John Salt – Paintings will offer visitors to the RBSA Gallery in Birmingham’s Jewellery Quarter a rare opportunity to see the remarkable work of distinguished Birmingham born and trained artist John Salt, in the UK. The son of a car body workshop owner in Sheldon, John enrolled at the Birmingham School of Art at the age of 15 and, after completing the rigorous NDD course in 1958, graduated to the Slade School of Art in London. America soon beckoned and John won a scholarship to the Maryland Institute College of Art in Baltimore, which had a profound effect on his direction as a painter.

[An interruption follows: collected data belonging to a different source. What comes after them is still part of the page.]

Mo1 0.00030 0.00010 -0.01008
Mo2 0.00008 0.00014 0.00162
Mo3 -0.00019 -0.00020 0.01011
Mo4 0.00011 0.00042 0.00630
Mo5 -0.00011 -0.00010 0.00483
Mo6 -0.00397 0.00106 -0.02499
Mo7 -0.00127 -0.00133 -0.00414
Mo8 0.00009 0.00017 0.00098
Mo9 -0.00119 -0.00123 -0.01704
Mo10 -0.00414 0.00088 -0.02693
Mo11 0.00043 0.00027 0.01207
Mo12 -0.00030 -0.00035 0.00289
Mo13 0.00015 0.00014 0.00698
Mo14 0.00016 0.00017 0.00378
Mo15 -0.00022 -0.00018 0.00267
Mo16 0.00009 0.00029 -0.00926
Mo17 -0.00014 -0.00016 -0.00794
Mo18 0.00014 0.00007 0.00205
Mo19 0.00000 0.00002 -0.01848
Mo20 0.00045 0.00012 0.00711
Mo21 0.00102 -0.00384 -0.02249
Mo22 -0.00030 -0.00032 -0.04501
Mo23 0.00015 0.00010 -0.00002
Mo24 -0.00022 -0.00034 -0.04030
Mo25 0.00074 -0.00399 -0.02608
Mo26 0.01732 0.01714 0.21377
Mo27 0.00029 0.00041 0.01351
Mo28 -0.00018 -0.00013 -0.00819
Mo29 0.00033 0.00005 -0.00309
Mo30 -0.00009 -0.00009 0.00200
Re1 -0.00015 -0.00014 0.01150
Re2 -0.00859 -0.00863 -0.01000
Re3 0.00010 0.00036 -0.00034
Re4 -0.00043 -0.00042 -0.00386
Re5 -0.00019 -0.00020 -0.02363
Re6 -0.00029 -0.00026 -0.01005
Ba1 0.00000 0.00000 -0.00479
Ba2 0.00001 0.00001 -0.00254
Ba3 -0.00001 0.00000 0.00821
Ba4 0.00000 0.00001 0.00356
Ba5 0.00000 0.00000 -0.00056
Ba6 -0.00001 -0.00001 0.00588

Mo27 moved by 0.00142 0.00142 0.01486
Mo1 -0.00012 0.00008 -0.01443
Mo2 0.00006 0.00001 0.00082
Mo3 0.00001 -0.00012 0.00919
Mo4 0.00002 0.00011 0.00263
Mo5 0.00002 -0.00011 0.00618
Mo6 0.00003 0.00014 0.00113
Mo7 -0.00036 -0.00020 -0.00135
Mo8 0.00016 0.00019 -0.00073
Mo9 -0.00050 -0.00049 -0.01243
Mo10 0.00061 0.00048 -0.00008
Mo11 0.00923 0.00902 0.01210
Mo12 0.00271 -0.00088 0.02174
Mo13 0.00016 0.00093 0.04497
Mo14 0.00162 0.00114 0.02117
Mo15 0.00400 -0.00010 0.04208
Mo16 0.00008 0.00008 -0.01236
Mo17 0.00003 -0.00015 -0.00531
Mo18 -0.00002 0.00008 0.00206
Mo19 -0.00010 -0.00011 -0.01058
Mo20 0.00001 0.00010 0.00491
Mo21 0.00061 0.00047 0.00673
Mo22 -0.00009 -0.00027 0.00012
Mo23 0.00009 0.00017 0.00166
Mo24 -0.00086 -0.00021 0.00252
Mo25 0.00020 0.00016 0.00932
Mo26 -0.00030 -0.00042 0.00103
Mo27 -0.01790 -0.01838 -0.19343
Mo28 -0.00059 0.00429 0.02691
Mo29 0.00078 0.00025 0.03432
Mo30 -0.00002 -0.00002 0.00113
Re1 -0.00007 -0.00002 0.01286
Re2 -0.00049 -0.00040 -0.00699
Re3 0.00181 0.00136 0.00793
Re4 0.00003 -0.00004 0.00178
Re5 -0.00067 -0.00014 -0.02369
Re6 -0.00036 0.00301 -0.00558
Ba1 0.00000 0.00000 -0.00464
Ba2 0.00000 0.00000 -0.00261
Ba3 0.00019 -0.00002 0.01015
Ba4 0.00000 0.00001 0.00364
Ba5 0.00000 0.00000 -0.00056
Ba6 -0.00003 0.00001 0.00571

Mo27 moved by -0.00142 -0.00142 -0.01486
Mo1 0.00012 -0.00009 -0.01560
Mo2 -0.00006 0.00000 0.00106
Mo3 -0.00002 0.00011 0.00946
Mo4 -0.00002 -0.00010 0.00216
Mo5 -0.00003 0.00011 0.00948
Mo6 -0.00004 -0.00015 -0.00443
Mo7 0.00037 0.00020 0.00780
Mo8 -0.00016 -0.00018 -0.00093
Mo9 0.00052 0.00046 -0.01496
Mo10 -0.00060 -0.00045 0.00364
Mo11 -0.00916 -0.00902 0.01219
Mo12 -0.00293 0.00093 -0.02892
Mo13 -0.00016 -0.00094 -0.03349
Mo14 -0.00159 -0.00113 -0.01744
Mo15 -0.00377 0.00010 -0.02990
Mo16 -0.00007 -0.00008 -0.01645
Mo17 -0.00003 0.00015 -0.00580
Mo18 0.00002 -0.00008 0.00079
Mo19 0.00009 0.00010 -0.00793
Mo20 0.00000 -0.00009 0.00161
Mo21 -0.00061 -0.00046 -0.00807
Mo22 0.00009 0.00026 0.00971
Mo23 -0.00009 -0.00016 -0.00599
Mo24 0.00085 0.00020 0.00353
Mo25 -0.00019 -0.00015 -0.00658
Mo26 0.00030 0.00040 0.00390
Mo27 0.01784 0.01833 0.21634
Mo28 0.00059 -0.00452 -0.03960
Mo29 -0.00080 -0.00029 -0.04178
Mo30 0.00002 0.00001 0.00213
Re1 0.00006 0.00002 0.01462
Re2 0.00047 0.00040 -0.00342
Re3 -0.00184 -0.00134 -0.00307
Re4 -0.00004 0.00003 0.00597
Re5 0.00065 0.00017 -0.02572
Re6 0.00035 -0.00279 -0.00265
Ba1 0.00000 0.00000 -0.00463
Ba2 -0.00001 0.00000 -0.00254
Ba3 -0.00017 0.00003 0.00682
Ba4 0.00000 -0.00001 0.00307
Ba5 0.00000 0.00000 -0.00055
Ba6 0.00003 -0.00001 0.00620

Mo28 moved by 0.00142 0.00142 0.01486
Mo1 0.00000 -0.00009 -0.01698
Mo2 -0.00008 -0.00002 0.00041
Mo3 0.00005 0.00003 0.01049
Mo4 -0.00003 -0.00002 0.00163
Mo5 0.00006 0.00005 0.00864
Mo6 -0.00027 -0.00032 -0.00284
Mo7 0.00015 0.00019 0.00607
Mo8 -0.00021 -0.00008 -0.00553
Mo9 0.00160 0.00153 -0.00040
Mo10 -0.00051 -0.00053 0.00292
Mo11 0.00460 -0.00058 0.04030
Mo12 0.00968 0.00960 -0.00363
Mo13 -0.00015 -0.00032 0.00307
Mo14 -0.00041 -0.00012 -0.00017
Mo15 0.00133 0.00115 0.01574
Mo16 -0.00009 0.00002 -0.01643
Mo17 0.00011 0.00009 -0.00502
Mo18 -0.00003 -0.00006 0.00069
Mo19 0.00002 -0.00001 -0.00465
Mo20 -0.00004 -0.00001 0.00245
Mo21 -0.00036 -0.00026 -0.00211
Mo22 0.00040 0.00037 0.01017
Mo23 -0.00006 -0.00018 -0.00640
Mo24 0.00099 0.00045 0.05186
Mo25 -0.00056 -0.00037 0.00383
Mo26 0.00017 0.00012 0.00532
Mo27 -0.00057 0.00454 0.04652
Mo28 -0.01925 -0.01912 -0.20062
Mo29 -0.00094 0.00377 0.01304
Mo30 0.00003 0.00001 0.00289
Re1 0.00005 0.00004 0.01554
Re2 0.00053 0.00043 -0.01280
Re3 0.00339 -0.00079 0.01268
Re4 0.00000 -0.00002 0.00592
Re5 0.00000 0.00004 -0.02786
Re6 0.00041 0.00045 0.03452
Ba1 0.00000 0.00000 -0.00464
Ba2 0.00000 0.00000 -0.00226
Ba3 0.00000 -0.00001 0.00927
Ba4 0.00000 0.00000 0.00294
Ba5 0.00000 0.00000 -0.00056
Ba6 0.00001 0.00002 0.00603

Mo28 moved by -0.00142 -0.00142 -0.01486
Mo1 0.00001 0.00008 -0.01315
Mo2 0.00008 0.00002 0.00153
Mo3 -0.00006 -0.00004 0.00806
Mo4 0.00005 0.00003 0.00310
Mo5 -0.00006 -0.00006 0.00714
Mo6 0.00028 0.00034 -0.00072
Mo7 -0.00016 -0.00020 0.00063
Mo8 0.00021 0.00010 0.00404
Mo9 -0.00166 -0.00159 -0.02648
Mo10 0.00052 0.00056 0.00141
Mo11 -0.00432 0.00064 -0.01418
Mo12 -0.00980 -0.00971 -0.00144
Mo13 0.00014 0.00029 0.00674
Mo14 0.00039 0.00011 0.00365
Mo15 -0.00133 -0.00114 -0.00522
Mo16 0.00009 -0.00001 -0.01235
Mo17 -0.00011 -0.00009 -0.00607
Mo18 0.00003 0.00006 0.00214
Mo19 -0.00003 0.00000 -0.01387
Mo20 0.00005 0.00002 0.00376
Mo21 0.00037 0.00027 0.00057
Mo22 -0.00042 -0.00038 -0.00082
Mo23 0.00008 0.00018 0.00240
Mo24 -0.00105 -0.00050 -0.04762
Mo25 0.00059 0.00037 -0.00063
Mo26 -0.00017 -0.00013 -0.00051
Mo27 0.00061 -0.00426 -0.01993
Mo28 0.01925 0.01902 0.18899
Mo29 0.00104 -0.00395 -0.02167
Mo30 -0.00003 -0.00001 0.00038
Re1 -0.00006 -0.00005 0.01183
Re2 -0.00053 -0.00044 0.00207
Re3 -0.00362 0.00090 -0.01073
Re4 -0.00001 0.00001 0.00198
Re5 0.00001 -0.00003 -0.02149
Re6 -0.00040 -0.00042 -0.04296
Ba1 0.00000 0.00000 -0.00464
Ba2 0.00000 0.00000 -0.00291
Ba3 0.00001 0.00002 0.00783
Ba4 0.00000 0.00000 0.00382
Ba5 0.00000 0.00000 -0.00054
Ba6 -0.00001 -0.00002 0.00586

Mo29 moved by 0.00142 0.00142 0.01486
Mo1 0.00000 0.00006 -0.01568
Mo2 0.00004 0.00000 0.00120
Mo3 -0.00022 -0.00008 0.00464
Mo4 0.00015 0.00003 0.00315
Mo5 0.00001 -0.00003 0.00780
Mo6 0.00031 0.00032 -0.00849
Mo7 -0.00035 -0.00037 0.00088
Mo8 0.00018 0.00017 0.00278
Mo9 0.00376 -0.00107 0.00022
Mo10 0.00166 0.00140 0.00812
Mo11 0.00138 0.00186 0.01928
Mo12 0.00423 -0.00120 0.02983
Mo13 0.00042 0.00024 0.00928
Mo14 0.00027 0.00029 -0.00150
Mo15 -0.00043 -0.00057 0.00546
Mo16 0.00004 -0.00002 -0.01363
Mo17 -0.00010 0.00002 -0.00637
Mo18 0.00000 0.00001 0.00287
Mo19 -0.00020 -0.00015 -0.01444
Mo20 0.00008 0.00009 0.00721
Mo21 -0.00001 -0.00013 0.00660
Mo22 -0.00026 -0.00023 0.00183
Mo23 0.00040 0.00029 0.00489
Mo24 -0.00117 0.00453 0.02185
Mo25 0.00041 0.00049 0.04840
Mo26 -0.00034 -0.00007 0.00262
Mo27 0.00080 0.00028 0.05059
Mo28 -0.00099 0.00395 0.01297
Mo29 -0.01715 -0.01744 -0.21257
Mo30 -0.00001 -0.00003 0.00077
Re1 0.00004 -0.00004 0.01305
Re2 -0.00022 -0.00031 0.00143
Re3 0.00820 0.00822 0.01482
Re4 -0.00005 0.00001 0.00340
Re5 -0.00042 -0.00020 -0.02631
Re6 -0.00053 -0.00037 0.00320
Ba1 -0.00001 0.00000 -0.00461
Ba2 0.00000 0.00000 -0.00271
Ba3 0.00007 0.00004 0.00853
Ba4 -0.00001 -0.00001 0.00349
Ba5 0.00000 0.00000 -0.00053
Ba6 0.00000 0.00001 0.00569

Mo29 moved by -0.00142 -0.00142 -0.01486
Mo1 0.00000 -0.00006 -0.01435
Mo2 -0.00005 0.00000 0.00070
Mo3 0.00023 0.00008 0.01388
Mo4 -0.00016 -0.00003 0.00166
Mo5 -0.00001 0.00002 0.00790
Mo6 -0.00031 -0.00029 0.00507
Mo7 0.00035 0.00036 0.00577
Mo8 -0.00019 -0.00017 -0.00458
Mo9 -0.00394 0.00108 -0.02954
Mo10 -0.00172 -0.00142 -0.00472
Mo11 -0.00134 -0.00182 0.00491
Mo12 -0.00402 0.00114 -0.03200
Mo13 -0.00042 -0.00024 0.00039
Mo14 -0.00029 -0.00031 0.00510
Mo15 0.00041 0.00058 0.00481
Mo16 -0.00003 0.00002 -0.01508
Mo17 0.00010 -0.00003 -0.00480
Mo18 0.00000 -0.00001 -0.00003
Mo19 0.00020 0.00015 -0.00404
Mo20 -0.00008 -0.00009 -0.00085
Mo21 0.00003 0.00016 -0.00800
Mo22 0.00027 0.00022 0.00814
Mo23 -0.00041 -0.00029 -0.00943
Mo24 0.00122 -0.00474 -0.01852
Mo25 -0.00045 -0.00051 -0.04723
Mo26 0.00033 0.00003 0.00268
Mo27 -0.00077 -0.00026 -0.02547
Mo28 0.00099 -0.00376 -0.02172
Mo29 0.01710 0.01750 0.20668
Mo30 0.00002 0.00003 0.00250
Re1 -0.00004 0.00004 0.01439
Re2 0.00023 0.00029 -0.01171
Re3 -0.00820 -0.00823 -0.01033
Re4 0.00005 -0.00001 0.00449
Re5 0.00043 0.00022 -0.02305
Re6 0.00053 0.00038 -0.01403
Ba1 0.00001 0.00000 -0.00467
Ba2 0.00000 0.00000 -0.00245
Ba3 -0.00006 -0.00004 0.00866
Ba4 0.00001 0.00001 0.00323
Ba5 0.00000 0.00000 -0.00058
Ba6 0.00000 -0.00001 0.00619

Mo30 moved by 0.00142 0.00142 0.01486
Mo1 -0.00060 -0.00010 -0.01255
Mo2 0.00221 0.00509 0.07307
Mo3 0.00017 0.00017 0.01161
Mo4 -0.00036 -0.00019 0.00188
Mo5 -0.00008 -0.00008 0.00644
Mo6 -0.00012 -0.00021 -0.00347
Mo7 0.00013 0.00013 0.00473
Mo8 -0.00013 -0.00008 -0.00329
Mo9 0.00000 0.00001 -0.01145
Mo10 -0.00003 -0.00005 0.00053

“I wanted something that’s not art. Something that’s different, cool. After all this time I’d finally got rid of all these influences and it was really me.” John Salt
John settled in New York in 1967 and, inspired by walks through Brooklyn, began using photographs he had taken himself to inspire his work. It was the down-at-heel aspects of the urban landscape that captured his imagination, and, alongside artists like Richard Estes and Robert Bechtle, John was soon acknowledged as one of the pioneers of the American Photorealist movement. Unlike Estes and Bechtle however, his exquisitely detailed paintings created with brush, air brush, and stencils examine the flip side of the American Dream; old Cadillacs and Pontiacs parked up deserted side streets on the edge of town. John’s images of shabby trailer homes on the margins of the interstate highway represent life at the bottom of the social ladder, and three of these are shown in the exhibition, including the oil painting, “Three Toned Trailer” from 1975.
In 1978, John moved back to the UK with his family but continued to focus on American subjects, producing just one English photo-realist work; a view of the shopfront of the Ironmongers at Quality Square in Ludlow, which is on display in the exhibition.
“We are enormously grateful to John’s widow Jean, and to his family, for loaning us works from their personal collections of John Salt artworks. What also makes this exhibition really special is that we have been able to access John’s studio and can include materials and equipment used by John which, up until now, has never been displayed in public.” Said Brendan Flynn, RBSA Professor of Art History.
Paintings offers a rare opportunity to see examples of John Salt’s pre-American work, with abstracted compositions and domestic interiors that reveal an interest in the then fashionable Kitchen Sink School of the 1950s. The show also includes some of the artist’s studio equipment and his original photographs which formed the inspiration for his astonishing paintings.
The exhibition runs from 13 to 24 August.